For pre-combustion carbon capture, fuels are first converted to synthesis gas: CO and H2. Water-gas shift (WGS) is then applied to increase the CO2 and H2 content. CO2 is then separated; H2 is used for power production and CO2 can be stored underground. The high partial pressure is a strong driving force for separation, allowing for relatively low energy use. Conventional processes for reaction and separation can be improved by processes based on CO2 adsorption with a solid sorbent or by H2 selective membranes. For both options, knowledge of the kinetics of CO2 capture and water-gas shift, as well as on transport limitations enables the design of efficient full scale reactors.
With a catalytically active high-temperature sorbent, a pressure swing process based on reversible CO2 adsorption at elevated temperatures (400°C) and pressures (10-30 bar) can be operated. Dynamic reactor modelling is needed for cycle design and scale-up. Key are the sorption kinetics and equilibrium Experiments are to be performed in ECN’s multi vessel test rig with six reactors of 6 m tall, enabling testing of process cycles and model validation.

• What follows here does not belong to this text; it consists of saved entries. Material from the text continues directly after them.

DFT results

In₂AsP (space group P4̄m2), temperature: 300; HSE06; c-axis lattice thermal conductivity at 300 K from the Boltzmann transport equation with HSE06: 45.50 W m⁻¹ K⁻¹
Ba₂SrWO₆ (space group P2₁/c), temperature: 300; HSE06; c-axis lattice thermal conductivity at 300 K from the Boltzmann transport equation with HSE06: 0.98 W m⁻¹ K⁻¹
ZrSn₂O₆ (space group P4₂/mnm), temperature: 300; HSE06; c-axis lattice thermal conductivity at 300 K from the Boltzmann transport equation with HSE06: 30.91 W m⁻¹ K⁻¹
ReAl₂Si (space group P4₂/mnm), temperature: 300; HSE06; c-axis lattice thermal conductivity at 300 K from the Boltzmann transport equation with HSE06: 12.32 W m⁻¹ K⁻¹; increase in lattice thermal conductivity on isotopic purification at 300 K (HSE06): 0.8 %
double perovskite Sr2AlTaO6 (space group Fm-3m), temperature: 300; HSE06; c-axis lattice thermal conductivity at 300 K from the Boltzmann transport equation with HSE06: 9.11 W m⁻¹ K⁻¹
Ge₃SiO₈ (space group Cmmm), temperature: 300; HSE06; c-axis lattice thermal conductivity at 300 K from the Boltzmann transport equation with HSE06: 48.10 W m⁻¹ K⁻¹
spinel MgRh₂O₄ (space group Fd3̄m), temperature: 300; HSE06; c-axis lattice thermal conductivity at 300 K from the Boltzmann transport equation with HSE06: 69.92 W m⁻¹ K⁻¹
SiB₂O₅ (space group C2), temperature: 300; HSE06; c-axis lattice thermal conductivity at 300 K from the Boltzmann transport equation with HSE06: 47.53 W m⁻¹ K⁻¹
boron monosulfide (space group C2/m), temperature: 300; HSE06+D3; c-axis lattice thermal conductivity at 300 K from the Boltzmann transport equation with HSE06: 126.47 W m⁻¹ K⁻¹
tin(IV) fluoride (space group I4/mmm), temperature: 300; HSE06+D3; c-axis lattice thermal conductivity at 300 K from the Boltzmann transport equation with HSE06: 1.75 W m⁻¹ K⁻¹
Li₂YScGe₂ (space group P4̄m2), temperature: 300; HSE06; c-axis lattice thermal conductivity at 300 K from the Boltzmann transport equation with HSE06: 7.88 W m⁻¹ K⁻¹; increase in lattice thermal conductivity on isotopic purification at 300 K (HSE06): 3.8 %
AlVO4 (space group Cmcm), temperature: 300; HSE06; c-axis lattice thermal conductivity at 300 K from the Boltzmann transport equation with HSE06: 17.15 W m⁻¹ K⁻¹
Be2B2O5 (space group Imm2), temperature: 300; HSE06; c-axis lattice thermal conductivity at 300 K from the Boltzmann transport equation with HSE06: 59.04 W m⁻¹ K⁻¹
Sr₂Pr₂As₃Br (space group R3̄m), temperature: 300; HSE06; c-axis lattice thermal conductivity at 300 K from the Boltzmann transport equation with HSE06: 1.16 W m⁻¹ K⁻¹
LiCo₄GaO₈ (space group F4̄3m), temperature: 300; HSE06; c-axis lattice thermal conductivity at 300 K from the Boltzmann transport equation with HSE06: 80.95 W m⁻¹ K⁻¹
GeSi₂N₂ (space group Cmc2₁), temperature: 300; HSE06; c-axis lattice thermal conductivity at 300 K from the Boltzmann transport equation with HSE06: 63.28 W m⁻¹ K⁻¹; increase in lattice thermal conductivity on isotopic purification at 300 K (HSE06): 8.9 %
Hf₂Ta₂O₉ (space group C2/c), temperature: 300, grain: 20; HSE06; c-axis lattice thermal conductivity at 300 K from the Boltzmann transport equation with HSE06: 8.93 W m⁻¹ K⁻¹
Lu3YO6 (space group R3), temperature: 300; HSE06; c-axis lattice thermal conductivity at 300 K from the Boltzmann transport equation with HSE06: 10.58 W m⁻¹ K⁻¹
CaNiCo₂O₆ (space group C2/m), temperature: 300; HSE06; c-axis lattice thermal conductivity at 300 K from the Boltzmann transport equation with HSE06: 11.33 W m⁻¹ K⁻¹
NaCuO (space group I4/mmm), temperature: 300; HSE06; c-axis lattice thermal conductivity at 300 K from the Boltzmann transport equation with HSE06: 4.45 W m⁻¹ K⁻¹
β-HfB₂O₅, temperature: 300; HSE06; c-axis lattice thermal conductivity at 300 K from the Boltzmann transport equation with HSE06: 13.39 W m⁻¹ K⁻¹
CaCo₂O₄ (space group P2₁/m), temperature: 300; HSE06; c-axis lattice thermal conductivity at 300 K from the Boltzmann transport equation with HSE06: 17.34 W m⁻¹ K⁻¹
YScB₂N₄ (space group R3̄m), temperature: 300; HSE06; c-axis lattice thermal conductivity at 300 K from the Boltzmann transport equation with HSE06: 27.00 W m⁻¹ K⁻¹
VFeCoBe (space group F-43m), temperature: 300; HSE06; c-axis lattice thermal conductivity at 300 K from the Boltzmann transport equation with HSE06: 83.17 W m⁻¹ K⁻¹
shandite Co₃InSnS₂, temperature: 300; HSE06; c-axis lattice thermal conductivity at 300 K from the Boltzmann transport equation with HSE06: 4.44 W m⁻¹ K⁻¹
Be₃PdTe₄ (space group P4̄m2), temperature: 300; HSE06; c-axis lattice thermal conductivity at 300 K from the Boltzmann transport equation with HSE06: 7.67 W m⁻¹ K⁻¹
SmBiAl2Mo2O12 (space group P21), temperature: 300; HSE06; c-axis lattice thermal conductivity at 300 K from the Boltzmann transport equation with HSE06: 1.80 W m⁻¹ K⁻¹
HfAl₄C₄ (space group R3̄m), temperature: 300; HSE06; c-axis lattice thermal conductivity at 300 K from the Boltzmann transport equation with HSE06: 9.74 W m⁻¹ K⁻¹
aluminum arsenide, temperature: 300; HSE06; c-axis lattice thermal conductivity at 300 K from the Boltzmann transport equation with HSE06: 97.91 W m⁻¹ K⁻¹ [experiment: thermal conductivity 0.8 W/(cm K), or 80 W/(m K) (zincblende)]
Mg₂TiGeO₆ (space group R3), temperature: 300; HSE06; c-axis lattice thermal conductivity at 300 K from the Boltzmann transport equation with HSE06: 9.52 W m⁻¹ K⁻¹
magnesium dimolybdate (space group P2₁/c), temperature: 300; HSE06; c-axis lattice thermal conductivity at 300 K from the Boltzmann transport equation with HSE06: 0.99 W m⁻¹ K⁻¹
WMoN₄ (space group P6̄m2), temperature: 300, grain: 20; HSE06; c-axis lattice thermal conductivity at 300 K from the Boltzmann transport equation with HSE06: 110.65 W m⁻¹ K⁻¹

Breakthrough experiments for a wide range of CO2 and H2O partial pressures will be analysed for amount adsorbed and uptake rate.
Pd-alloy membranes are able to separate H2 from synthesis gas at elevated temperature (250-600°C) and pressure (30-40 bar). Membranes can be employed as separators, or may be used in a WGS reactor. 2D modelling is done to identify mass transfer resistances in bench-scale tests and to facilitate proper module design and scale-up. Experiments on ECN’s Process Development Unit (up to 8 membrane modules in parallel, allows testing of different module geometries) are used for ex-periments on H2 separation and combined WGS and H2 separation.
Starting with pure H2 flux measurements, the membrane permeance is quantified. Subsequently, the effects of feed gas constituents and sweep gases are tested.